WHAT YOU HAVE TO DO:
According to the text on how free you are, how long has Nando been waiting in the kennel block for a home?

DOCUMENT SEGMENT:
=-=-=-=-=

How free are you?
15th May 2021Nando’s eyes lit up. You can see the sparkle in them as he grins mischievously. There is a lightness to his steps. He jumps in the air and twists in glee. His sharp bark is filled with joy. He runs from corner to corner at times. If you saw him, you would not have realise he was in a kennel block. He has been there for the past six months waiting for a home. The life in him could not be quenched despite being behind bars. His spirit is free.
Norman plods on. There is no life in his eyes. He is tired. He had been tired for a long time now. He thought of his debts, his broken relationships, his failures, and seemingly never-ending disappointments. If you saw him, you would feel sorry for him. There seemed to be a void of overwhelming vacuum around him, lacking vitality and energy. He is free to do whatever he wants and yet, he feels constrained with stress and sadness.
In your daily life, do you get to choose what you do? Have you got a choice in your life? What work do you do? What activities take up your precious never-to-be-repeated time? Do you enjoy your time? Are you forced to do things with your time? Can you choose what you say? Or what you think? When we get older, supposedly, we get wiser. Is that true? I mean, surely with more experience, we will know more and make better choices. Is that reflected in real life? Is that reflected in your life?
Your mind is a powerful thing. Very simply, it can bring you the greatest joy and at the same time, present you with the deepest sorrow. It can allow you to feel like you are at the top of the world and also in the deepest crevice of despair. It can make you feel like you are the most loved and important person in the world and also, instill a sense of loneliness in you in the midst of your loved ones.
Do you have fears and worries gotten from experiences in the past? They have taught you to see things, to think and feel in a certain way. No matter how much time had passed and sometimes the present circumstances can be vastly different but you are still confined in your frame of mind, your paradigm. You are not able to see things differently. In those situations, you find yourself taking the same actions, having the same responses because you think in the same way resulting in the same outcomes. This further reinforces your paradigm that it will always be this way, whether it is true or not.
On the flip side, maybe you ‘saw the light’. You had a breakthrough in your thinking. You realise that your past is a place to learn from, not a place to be lived in. Your past is simply not your future. You realise that you are more than your thoughts and you are certainly not your past. You are more than what you look like, how you dress, your beliefs, your words, your deeds, and anything else the world (and yourself) see in and of you. You simply are. You understand that your future is still an unfinished canvas. You are still adding to it. You may even play with the possibility of creating a masterpiece on your canvas of life. After all, why not? You relish every moment you breathe because you know that life is beautiful and you are bathing in profound gratitude that you are alive. You get a chance to enjoy the abundance of the universe and play your part out in this extremely short existence in the cosmos. Even though you may appear to be confined to your body, your finances, your successes and failures, your daily undertakings, your past, and in your world, you are actually free.

=-=-=-=-=

RECORDS PROVIDED:
W 6.401 -4.482 33.756
W 0.913 0.001 33.758
W 3.656 0 33.757
W 6.401 0 33.756
W 2.746 -6.722 35.055
W 0 -2.241 35.054
W 2.744 -2.241 35.054
W 5.488 -2.241 35.053
W 8.23 -2.241 35.057
W 5.487 2.241 35.056
W 1.831 -4.483 36.349
W 4.578 -4.479 36.35
W 1.831 0.001 36.349
W 4.578 -0.002 36.35
W 7.319 -4.481 36.35
W 7.319 0 36.35

A guest at one site (SiW167), relaxed in r2SCAN with the slip held:
168
Lattice="0 -8.9631 0 8.2331 4.4815 0 0 0 36.4246" pbc="T T T"
Si 0.917 -6.722 1.21
W 3.67 -6.722 1.212
W 0.916 -2.241 1.212
W 3.67 -2.241 1.214
W 6.398 -2.241 1.211
W 6.395 2.241 1.207
W 2.735 -4.502 2.491
W 5.496 -4.48 2.505
W 2.735 0.021 2.491
W 5.496 -0.001 2.505
W 8.231 0.012 2.504
W 8.231 4.47 2.504
W 1.835 -6.722 3.801
W 1.842 -2.241 3.796
W 4.564 -2.241 3.789
W 7.339 -2.241 3.775
W 4.584 2.241 3.796
W 7.325 2.241 3.791
W 0.923 -4.479 5.079
W 3.669 -4.478 5.082
W 6.41 -4.479 5.083
W 0.923 -0.003 5.079
W 3.669 -0.003 5.082
W 6.41 -0.003 5.083
W 2.738 -6.722 6.373
W 2.743 -2.241 6.38
W 5.494 -2.241 6.369
W 8.228 -2.241 6.383
W 5.487 2.241 6.374
W 8.231 2.241 6.376
W 1.834 -4.482 7.642
W 4.576 -4.484 7.641
W 7.321 -4.481 7.644
W 1.834 0 7.642
W 4.576 0.002 7.641
W 7.321 0 7.644
W 0.902 -6.722 9.012
W 3.648 -6.722 9.011
W 0.903 -2.241 9.015
W 3.648 -2.241 9.012
W 6.39 -2.241 9.012
W 6.392 2.241 9.014
W 1.836 -4.481 10.385
W 4.581 -4.482 10.386
W 7.325 -4.481 10.386
W 1.836 -0.001 10.385
W 4.581 0 10.386
W 7.325 -0.001 10.386
W 2.743 -6.722 11.649
W 5.488 -2.241 11.649
W 5.488 2.241 11.649
W -0.001 -6.722 11.65
W 2.744 -2.241 11.65
W 8.232 2.241 11.65
W 0.926 -4.482 12.951
W 3.67 -4.481 12.951
W 6.415 -4.481 12.952
W 0.926 0 12.951
W 3.67 0 12.951
W 6.415 0 12.952
W 1.837 -6.722 14.238
W 1.837 -2.241 14.239
W 4.581 -2.241 14.238
W 7.325 -2.241 14.238
W 4.581 2.241 14.238
W 7.325 2.241 14.238
W 0.004 -4.482 15.536
W 2.748 -4.481 15.536
W 5.493 -4.481 15.536
W 0.004 0 15.536
W 2.748 0 15.536
W 5.493 0 15.536
W 0.917 -6.722 16.831
W 3.661 -6.722 16.831
W 0.916 -2.241 16.831
W 3.661 -2.241 16.832
W 6.405 -2.241 16.832
W 6.405 2.241 16.831
W 1.83 -4.482 18.127
W 4.574 -4.482 18.127
W 7.319 -4.481 18.127
W 1.83 0 18.127
W 4.574 0 18.127
W 7.319 0 18.127
W 2.743 -6.722 19.423
W 2.743 -2.241 19.423
W 5.487 -2.241 19.423
W 8.232 -2.241 19.423
W 5.488 2.241 19.423
W 8.232 2.241 19.423
W 0.911 -4.481 20.719
W 3.655 -4.481 20.719
W 6.4 -4.482 20.719
W 0.911 0 20.719
W 3.655 0 20.719
W 6.4 0 20.719
W 1.823 -6.722 22.016
W 1.823 -2.241 22.016
W 4.567 -2.241 22.016
W 7.311 -2.241 22.016
W 4.567 2.241 22.016
W 7.311 2.241 22.016
W 2.733 -4.482 23.303
W 5.478 -4.482 23.303
W 8.222 -4.481 23.303
W 2.733 0 23.303
W 5.478 0 23.303
W 8.222 0 23.303
W 0.915 -6.722 24.605
W 3.659 -6.722 24.604
W 0.915 -2.241 24.605
W 3.659 -2.241 24.604
W 6.404 -2.241 24.605
W 6.404 2.241 24.604
W 1.823 -4.482 25.869
W 4.567 -4.482 25.869
W 7.311 -4.482 25.87
W 1.823 0 25.869
W 4.567 0 25.869
W 7.311 0.001 25.87
W 0.013 -6.722 27.242
W 2.756 -6.722 27.24
W 0.012 -2.241 27.242
W 2.756 -2.241 27.241
W 5.502 -2.241 27.241
W 5.5 2.241 27.24
W 1.824 -4.482 28.613
W 4.569 -4.482 28.61
W 7.314 -4.482 28.612
W 1.824 0 28.613
W 4.569 0 28.61
W 7.314 0.001 28.612
W 0.914 -6.722 29.88
W 3.662 -6.722 29.878
W 0.917 -2.241 29.878
W 3.661 -2.241 29.877
W 6.404 -2.241 29.878
W 6.404 2.241 29.88
W 2.736 -4.482 31.177
W 5.481 -4.48 31.179
W 8.224 -4.481 31.179
W 2.736 0.001 31.177
W 5.481 -0.002 31.179
W 8.224 0 31.179
W 1.825 -6.722 32.461
W 1.824 -2.241 32.468
W 4.566 -2.241 32.469
W 7.315 -2.241 32.471
W 4.562 2.241 32.475
W 7.312 2.241 32.464
W 0.914 -4.478 33.762
W 3.659 -4.485 33.758
W 6.399 -4.485 33.758
W 0.914 -0.003 33.762
W 3.659 0.003 33.758
W 6.399 0.003 33.758
W 8.232 -2.241 35.049
W 2.728 -6.722 35.077
W 2.743 -2.241 35.059
W 5.483 -2.241 35.054
W 5.504 2.241 35.06
W 8.226 2.241 35.053
W 1.834 -4.471 36.342
W 4.572 -4.482 36.342
W 1.834 -0.011 36.342
W 4.572 0.001 36.342
W 7.333 -4.461 36.357
W 7.333 -0.021 36.357

A guest at one site (SiW167), relaxed in r2SCAN with the slip held:
168
Lattice="0 -8.9631 0 8.2331 4.4815 0 0 0 36.4246" pbc="T T T"
W 0.91 -6.711 1.21
W 3.646 -6.743 1.196
W 0.91 -2.252 1.21
W 3.646 -2.22 1.196
W 6.407 -2.242 1.209
W 6.407 2.242 1.209
W 0.004 -4.482 2.495
W 2.753 -4.482 2.499
W 5.477 -4.482 2.493
W 0.018 0 2.476
W 2.746 0 2.504
W 5.496 0 2.498
W 1.833 -6.72 3.792
W 1.833 -2.243 3.792
W 4.58 -2.243 3.795
W 7.321 -2.243 3.796
W 4.58 2.243 3.795
W 7.321 2.243 3.796
W 0.924 -4.482 5.076
W 3.668 -4.482 5.08
W 6.418 -4.482 5.07
W 0.921 0 5.083
W 3.668 0 5.072
W 6.414 0 5.075
W 2.741 -6.723 6.377
W 2.741 -2.24 6.377
W 5.484 -2.24 6.379
W 8.229 -2.242 6.38
W 5.484 2.24 6.379
W 8.229 2.242 6.38
W 1.833 -4.482 7.644
W 4.579 -4.482 7.642
W 7.321 -4.482 7.643
W 1.838 0 7.637
W 4.577 0 7.644
W 7.322 0 7.644
W 0.904 -6.723 9.014
W 3.648 -6.722 9.016
W 0.904 -2.24 9.014
W 3.648 -2.241 9.016
W 6.392 -2.241 9.015
W 6.392 2.241 9.015
W 1.839 -4.482 10.388
W 4.582 -4.482 10.387
W 7.326 -4.482 10.387
W 1.838 0 10.386
W 4.583 0 10.387
W 7.328 0 10.387
W 0.001 -6.722 11.651
W 2.745 -6.723 11.651
W 0.001 -2.241 11.651
W 2.745 -2.24 11.651
W 5.49 -2.241 11.652
W 5.49 2.241 11.652
W 0.927 -4.482 12.953
W 3.671 -4.482 12.953
W 6.416 -4.482 12.952
W 0.927 0 12.952
W 3.672 0 12.952
W 6.416 0 12.953
W 1.837 -6.722 14.24
W 1.837 -2.241 14.24
W 4.582 -2.241 14.24
W 7.326 -2.241 14.24
W 4.582 2.241 14.24
W 7.326 2.241 14.24
W 0.005 -4.482 15.537
W 2.749 -4.482 15.537
W 5.493 -4.482 15.537
W 0.005 0 15.537
W 2.749 0 15.537
W 5.493 0 15.537
W 0.917 -6.722 16.833
W 3.661 -6.722 16.833
W 0.917 -2.241 16.833
W 3.661 -2.241 16.833
W 6.405 -2.241 16.833
W 6.405 2.241 16.833
W 1.83 -4.482 18.128
W 4.574 -4.482 18.128
W 7.318 -4.482 18.129
W 1.83 0 18.128
W 4.574 0 18.128
W 7.318 0 18.129
W 2.742 -6.722 19.424
W 2.742 -2.241 19.424
W 5.487 -2.241 19.424
W 8.231 -2.241 19.424
W 5.487 2.241 19.424
W 8.231 2.241 19.424
W 0.91 -4.482 20.72
W 3.654 -4.482 20.72
W 6.399 -4.482 20.72
W 0.91 0 20.72
W 3.654 0 20.72
W 6.399 0 20.72
W 1.822 -6.722 22.017
W 1.822 -2.241 22.017
W 4.566 -2.241 22.017
W 7.31 -2.241 22.017
W 4.566 2.241 22.017
W 7.31 2.241 22.017
W 2.732 -4.482 23.304
W 5.476 -4.482 23.304
W 8.221 -4.482 23.305
W 2.732 0 23.305
W 5.476 0 23.305
W 8.221 0 23.304
W 0.914 -6.723 24.606
W 3.658 -6.722 24.606
W 0.914 -2.24 24.606
W 3.658 -2.241 24.606
W 6.402 -2.241 24.605
W 6.402 2.241 24.605
W 1.82 -4.482 25.869
W 4.564 -4.482 25.87
W 7.309 -4.482 25.87
W 1.821 0 25.871
W 4.566 0 25.87
W 7.31 0 25.87
W 0.012 -6.722 27.241
W 2.756 -6.723 27.243
W 0.012 -2.241 27.241
W 2.756 -2.24 27.243
W 5.5 -2.241 27.241
W 5.5 2.241 27.241
W 1.826 -4.482 28.613
W 4.571 -4.482 28.613
W 7.316 -4.482 28.613
W 1.821 0 28.62
W 4.571 0 28.614
W 7.313 0 28.615
W 0.918 -6.723 29.88
W 3.663 -6.723 29.877
W 0.918 -2.24 29.88
W 3.663 -2.24 29.877
W 6.408 -2.242 29.878
W 6.408 2.242 29.878
W 2.736 -4.482 31.181
W 5.478 -4.482 31.182
W 8.224 -4.482 31.185
W 2.738 0 31.174
W 5.474 0 31.187
W 8.224 0 31.177
W 1.826 -6.72 32.465
W 1.826 -2.243 32.465
W 4.572 -2.238 32.461
W 7.312 -2.239 32.462
W 4.572 2.238 32.461
W 7.312 2.239 32.462
W 0.906 -4.482 33.758
W 3.655 -4.482 33.762
W 6.396 -4.482 33.759
W 0.913 0 33.753
W 3.641 0 33.781
W 6.416 0 33.764
W 2.749 -6.711 35.047
W 2.749 -2.252 35.047
W 5.485 -2.24 35.048
W 5.485 2.24 35.048
W 0.013 -6.743 35.061
W 0.013 -2.22 35.061
W 1.83 -4.482 36.341
W 4.583 -4.482 36.344
W 7.311 -4.482 36.341
Si 1.83 0 36.341
W 4.582 0 36.34
W 7.309 0 36.338

Relaxed structures: amorphous SiO2/HfO2 with an oxide layer of 75% Ta and 25% C

Each slab has the added oxide between SiO2 below and HfO2 above. Learned potentials melted, quenched and relaxed it. DFT then relaxed only its middle, for up to 12 steps.

A slab (C2Hf24O115Si24Ta6), relaxed in r2SCAN:
171
Lattice="10.5 0 0 0 10.5 0 0 0 30" pbc="T T F"
O 2.688 8.373 5.246
O 8.114 7.74 5.343
O 5.634 8.903 5.285
O 8.917 5.226 5.578
O 0.233 7.231 5.567
O 9.83 2.774 5.79
O 2.514 5.866 5.915
Si 4.132 8.754 5.947
O 7.098 3.295 5.994
Si 9.237 6.753 6.005
O 1.936 1.716 6.066
Si 1.753 7.309 6.093
Si 7.04 8.724 6.089
O 4.945 4.82 6.236
O 4.581 2.198 6.255
Si 8.638 3.799 6.291
O 7.721 10.191 6.309
Si 0.407 1.832 6.617
O 3.812 10.216 6.555
O 10.269 0.332 6.662
Si 5.612 3.394 6.659
Si 3.354 1.25 6.767
Si 3.883 5.871 6.811
O 4.424 7.41 6.835
Si 8.854 0.055 7.421
O 9.16 6.843 7.628
O 6.888 8.104 7.611
O 1.863 7.658 7.712
O 8.757 3.938 7.918
O 0.353 2.418 8.156
O 3.043 1.366 8.335
O 8.46 1.379 8.271
O 5.71 3.415 8.264
O 3.432 5.638 8.366
Si 8.254 7.881 8.483
O 9.001 9.326 8.466
Si 9.342 2.672 8.749
Si 2.546 6.866 8.991
O 3.726 7.905 9.482
O 3.287 3.491 9.553
Si 4.892 3.61 9.639
Si 3.375 1.809 9.901
O 7.927 7.404 9.982
O 3.772 0.12 10.315
O 1.606 6.651 10.272
O 4.995 2.179 10.442
O 9.356 2.713 10.365
O 5.49 4.938 10.36
Ta 4.1 8.988 10.896
O 2.169 1.763 11.03
O 5.932 8.727 11.204
Si 7.225 7.771 11.394
O 9.644 0.253 11.486
Si 9.527 1.86 11.743
Si 1.474 7.383 11.74
O 0.156 8.291 11.701
Si 5.527 5.351 11.909
O 2.702 8.433 11.988
O 6.721 6.422 12.126
O 8.206 8.622 12.325
Si 9.636 9.364 12.322
O 4.114 5.91 12.443
Si 1.89 2.385 12.48
O 8.155 2.1 12.607
O 0.265 2.386 12.627
O 2.486 3.867 12.634
O 5.892 3.992 12.72
O 1.549 6.284 12.9
Si 2.812 5.305 13.286
Ta 6.607 2.532 13.56
O 2.563 1.483 13.658
O 5.199 1.319 13.759
O 9.964 9.649 13.897
Si 3.787 0.782 14.429
O 3.683 9.691 14.46
O 3.114 5.247 14.829
C 8.967 9.582 14.826
O 8.109 10.421 14.919
O 6.924 3.354 15.124
O 9.082 8.486 15.548
O 3.863 1.092 16.044
O 3.808 7.241 16.39
Hf 3.381 9.114 16.411
O 8.011 5.794 16.479
O 8.945 3.234 16.696
O 3.594 3.558 16.782
Ta 3.263 5.468 16.827
Ta 7.046 4.123 16.996
O 1.561 9.143 17.038
O 1.437 5.535 17.143
Ta 8.285 7.547 17.086
Si 4.281 2.193 17.205
O 0.402 2.299 17.22
O 6.95 8.819 17.186
O 5.607 5.263 17.323
O 5.926 2.419 17.365
C 9.949 3.084 17.436
O 4.63 9.504 17.877
O 9.702 7.732 18.266
O 3.924 1.594 18.645
O 10.005 3.747 18.614
O 7.503 4.128 18.842
O 3.453 5.729 18.802
Hf 0.71 9.142 18.841
O 9.933 0.318 18.926
O 7.251 0.275 19.049
O 7.341 7.171 18.961
Ta 6.092 9.079 18.987
Hf 1.052 5.414 19.139
O 1.896 0.235 19.206
O 1.97 3.626 19.252
Hf 0.804 1.927 19.369
O 1.566 7.377 19.381
Hf 5.777 5.652 19.539
Hf 5.831 1.792 19.628
O 5.17 3.748 19.552
O 5.005 7.652 19.766
O 5.162 10.327 20.201
O 9.807 5.591 20.337
Hf 8.684 0.238 20.506
Hf 8.642 3.866 20.562
Hf 3.207 7.14 20.617
Hf 8.686 7.351 20.596
Hf 3.299 0.382 20.656
O 9.788 2.152 20.696
Hf 3.483 3.788 20.668
O 9.883 8.959 20.65
O 7.333 8.965 20.926
O 7.323 2.128 20.996
O 1.99 1.99 21.1
O 1.989 5.464 21.073
O 7.3 5.53 21.051
O 4.535 5.558 21.131
O 2.488 9.032 21.104
O 4.515 2.033 21.158
O 3.212 0.278 22.726
O 8.461 0.28 22.725
O 3.207 3.788 22.723
O 8.458 3.78 22.725
O 3.213 7.28 22.723
O 8.462 7.283 22.723
O 0.685 0.282 22.921
O 5.935 0.281 22.917
O 0.682 3.781 22.921
O 5.932 3.782 22.919
O 0.688 7.283 22.915
O 5.937 7.283 22.922
Hf 1.798 2.032 23.21
Hf 7.049 2.032 23.209
Hf 1.801 5.533 23.207
Hf 7.049 5.532 23.209
Hf 1.804 9.033 23.209
Hf 7.054 9.032 23.21
Hf 4.469 0.28 24.307
Hf 9.716 0.279 24.309
Hf 4.462 3.782 24.307
Hf 9.712 3.78 24.309
Hf 4.466 7.281 24.309
Hf 9.719 7.282 24.305
O 0.362 2.03 24.736
O 3.172 2.037 24.678
O 5.612 2.03 24.732
O 8.421 2.032 24.682
O 0.362 5.532 24.73
O 3.169 5.535 24.684
O 5.611 5.53 24.733
O 8.422 5.535 24.68
O 0.369 9.03 24.732
O 3.177 9.031 24.683
O 5.618 9.033 24.735
O 8.428 9.033 24.683

A slab (C2Hf24O115Si24Ta6), relaxed in r2SCAN:
171
Lattice="10.5 0 0 0 10.5 0 0 0 30" pbc="T T F"
O 8.064 9.692 5.19
O 6.904 7.275 5.432
O 8.141 2.042 5.631
O 1.685 6.778 5.701
O 9.667 7.594 5.706
O 1.143 9.414 5.695
O 4.306 6.373 5.828
Si 8.178 8.204 5.895
O 1.596 1.596 6.009
O 2.412 4.269 6.069
Si 8.206 0.493 6.185
Si 0.683 7.931 6.229
O 10.346 3.455 6.384
Si 2.838 5.842 6.355
Si 5.647 7.048 6.484
Si 0.858 0.258 6.577
Si 1.409 3.101 6.642
O 9.749 0.4 6.699
Si 8.802 3.103 6.708
O 8.108 4.556 6.883
O 5.395 8.51 7.213
O 6.993 0.261 7.28
O 7.948 8.412 7.516
O 6.148 6.028 7.632
O 2.857 6.079 7.949
O 0.767 7.976 7.859
Si 6.639 9.309 7.948
O 8.52 2.298 8.105
O 1.36 10.481 8.1
O 1.627 2.932 8.229
Si 7.375 5.182 8.2
Si 0.899 9.18 8.95
O 6.852 3.969 9.134
O 8.506 5.841 9.14
Si 2.895 7.139 9.219
Relaxed point defects in Sr2Bi2O7 (Imma)

Each is one defect in a periodic cell, named by the atoms that it adds and removes. Nearby atoms may have rearranged, and its site needn't be the most stable one. Unless it was free, the lattice is the bulk crystal's, which may come from another functional.

O in place of one Sr atom (Bi16O57Sr15, charge -1, atomic moments summing to 0.9 μB), loosely relaxed in r2SCAN:
88
Lattice="7.8147 0 7.8917 7.8147 0 -7.8917 7.8147 10.8101 0" pbc="T T T"
O 11.728 6.365 -6.1
Bi 9.737 2.714 -6.023
Sr 13.672 7.967 -5.99
O 15.612 9.572 -5.883
O 11.683 2.696 -5.168
O 9.421 1.138 -4.682
O 9.394 4.202 -4.634
O 6.279 1.294 -4.386
O 13.934 4.137 -4.403
Bi 15.657 10.69 -4.191
Sr 11.656 0.161 -3.95
Sr 11.613 5.215 -3.969
Sr 11.737 10.799 -3.951
Bi 15.614 5.405 -3.929
O 9.515 6.692 -3.51
O 13.943 6.702 -3.502
O 14.039 9.559 -3.478
O 17.298 9.566 -3.487
O 11.753 8.258 -2.777
O 7.758 0.924 -2.187
O 7.652 4.53 -2.215
O 15.59 4.384 -2.145
Sr 5.84 2.809 -2.032
Bi 9.796 8.103 -1.985
Bi 13.697 8.111 -1.966
Bi 17.587 8.12 -1.963
O 8.554 1.991 -1.932
Sr 13.586 2.714 -1.861
O 3.971 1.064 -1.811
O 11.883 4.557 -1.758
O 11.871 0.882 -1.724
O 15.649 7.956 -1.183
O 7.842 8.262 -1.217
O 5.64 6.634 -0.49
O 10.045 6.687 -0.452
O 10.134 9.518 -0.471
O 13.497 9.615 -0.506
O 17.82 9.559 -0.456
O 17.929 6.715 -0.442
O 13.393 6.791 -0.376
O 21.199 9.432 -0.391
Bi 3.962 0.02 -0.031
Sr 7.962 5.161 0.018
Bi 3.939 5.402 -0.027
Sr 15.639 5.445 -0.005
Bi 11.761 5.451 0.033
Bi 19.56 10.757 0.051
Sr 7.924 0.218 0.15
O 2.269 1.295 0.364
O 5.596 4.098 0.431
O 17.893 4.115 0.351
O 5.619 1.31 0.457
O 13.388 4.124 0.482
O 13.412 1.219 0.558
O 10.155 1.167 0.741
O 10.184 4.205 0.704
O 15.613 2.704 1.057
O 7.874 2.707 1.275
O 11.762 6.515 1.799
O 19.573 9.671 1.81
O 11.749 9.835 1.778
Sr 9.802 8.066 1.883
Bi 5.87 2.718 1.985
Bi 13.695 2.711 1.979
Sr 17.596 8.104 1.99
Sr 13.691 8.187 1.975
Bi 9.847 2.707 2.087
O 7.835 6.348 2.133
O 15.621 6.521 2.137
O 15.641 9.818 2.183
O 11.791 2.612 2.929
O 13.946 4.17 3.435
O 6.132 1.295 3.486
O 9.47 1.307 3.602
O 9.505 4.127 3.591
Bi 15.616 5.451 3.897
Bi 7.795 0.019 3.986
Sr 11.714 5.495 3.954
O 13.968 6.779 4.331
O 9.447 6.728 4.391
O 17.282 9.538 4.408
O 13.922 9.583 4.431
O 11.712 8.037 5.124
O 7.769 1.074 5.753
Sr 9.759 2.715 5.911
Bi 13.686 8.111 5.915
O 11.746 4.393 6.067
Sr 15.647 10.755 7.828

O in place of one Sr atom (Bi16O57Sr15, charge +1, atomic moments summing to 0.9 μB), loosely relaxed in r2SCAN:
88
Lattice="7.8147 0 7.8917 7.8147 0 -7.8917 7.8147 10.8101 0" pbc="T T T"
O 11.678 6.346 -6.111
Sr 13.645 7.909 -6.095
Bi 9.735 2.692 -6.015
O 15.526 9.545 -5.789
O 11.668 2.685 -5.171
O 9.385 1.199 -4.567
O 9.407 4.208 -4.596
O 13.91 4.161 -4.45
O 6.261 1.296 -4.304
Bi 15.648 10.707 -4.152
Bi 15.597 5.406 -3.962
Sr 11.65 0.157 -3.921
Sr 11.65 5.26 -3.944
Sr 11.706 10.748 -3.924
O 14.008 6.85 -3.569
O 9.456 6.561 -3.396
O 17.279 9.639 -3.39
O 14.152 9.897 -2.983
O 11.751 8.23 -2.774
O 8.771 2.759 -2.295
O 15.543 4.398 -2.176
O 8.048 1.642 -2.061
O 7.977 3.866 -2.123
Sr 5.613 2.666 -1.952
Bi 9.775 8.102 -1.964
Bi 17.586 8.091 -1.965
Sr 13.572 2.692 -1.863
Bi 13.697 8.101 -1.915
O 3.842 0.984 -1.778
O 11.857 0.895 -1.701
O 11.854 4.499 -1.738
O 7.821 8.178 -1.171
O 15.653 8.017 -1.124
O 5.611 6.606 -0.491
O 10.039 6.668 -0.46
O 17.903 6.673 -0.47
O 13.402 6.711 -0.404
O 21.187 9.43 -0.4
O 10.068 9.493 -0.436
O 13.371 9.498 -0.367
O 17.867 9.509 -0.445
Sr 7.888 0.107 -0.033
Sr 7.922 5.208 0.001
Bi 11.742 5.417 0.045
Sr 15.623 5.43 -0.032
Sr 7.795 10.715 -0.027
Bi 11.701 10.797 0.022
Bi 19.559 10.768 0.07
O 2.188 1.245 0.413
O 5.572 1.285 0.42
O 5.576 4.067 0.394
O 17.86 4.085 0.364
O 13.417 1.208 0.6
O 13.381 4.126 0.561
O 10.11 1.142 0.718
O 10.134 4.19 0.686
O 15.6 2.745 1.126
O 7.851 2.694 1.222
O 11.758 6.501 1.798
O 19.598 9.675 1.822
O 11.652 9.831 1.834
Sr 9.77 8.043 1.9
Sr 13.641 8.232 1.907
Sr 17.589 8.154 1.879
Bi 5.87 2.693 1.962
Bi 13.692 2.69 2.022
Bi 9.812 2.681 2.068
O 7.83 6.318 2.091
O 15.589 6.629 2.054
O 15.632 9.885 2.104
O 11.792 2.679 2.956
O 6.116 1.291 3.49
O 9.481 1.286 3.606
O 9.468 4.102 3.578
O 14.06 4.115 3.568
Bi 15.647 5.493 3.716
Sr 11.695 5.438 3.944
Bi 15.6 10.807 3.939
O 9.427 6.752 4.352
O 17.246 9.444 4.355
O 13.955 9.455 4.351
O 14.05 6.519 4.566
O 11.728 7.994 5.094
O 7.742 0.981 5.743
Sr 9.678 2.684 5.893
Bi 13.68 8.099 5.928
O 11.678 4.364 6.069
Bi 11.717 5.369 7.864

O in place of one Bi atom (Bi15O57Sr16, charge +1), loosely relaxed in r2SCAN:
88
Lattice="7.8147 0 7.8917 7.8147 0 -7.8917 7.8147 10.8101 0" pbc="T T T"
O 11.657 6.359 -6.143
Sr 13.517 7.929 -6.092
Bi 9.741 2.691 -5.866
O 11.721 2.637 -5.073
O 13.957 4.163 -4.504
O 9.47 4.164 -4.428
O 5.689 1.367 -4.281
O 15.605 8.987 -4.16
O 9.54 1.328 -4.053
Sr 11.714 5.315 -3.989
Bi 15.593 5.451 -4.003
Sr 11.666 10.707 -3.903
O 8.167 1.098 -3.669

=-=-=-=-=

TASK RESULT:
For the past six months.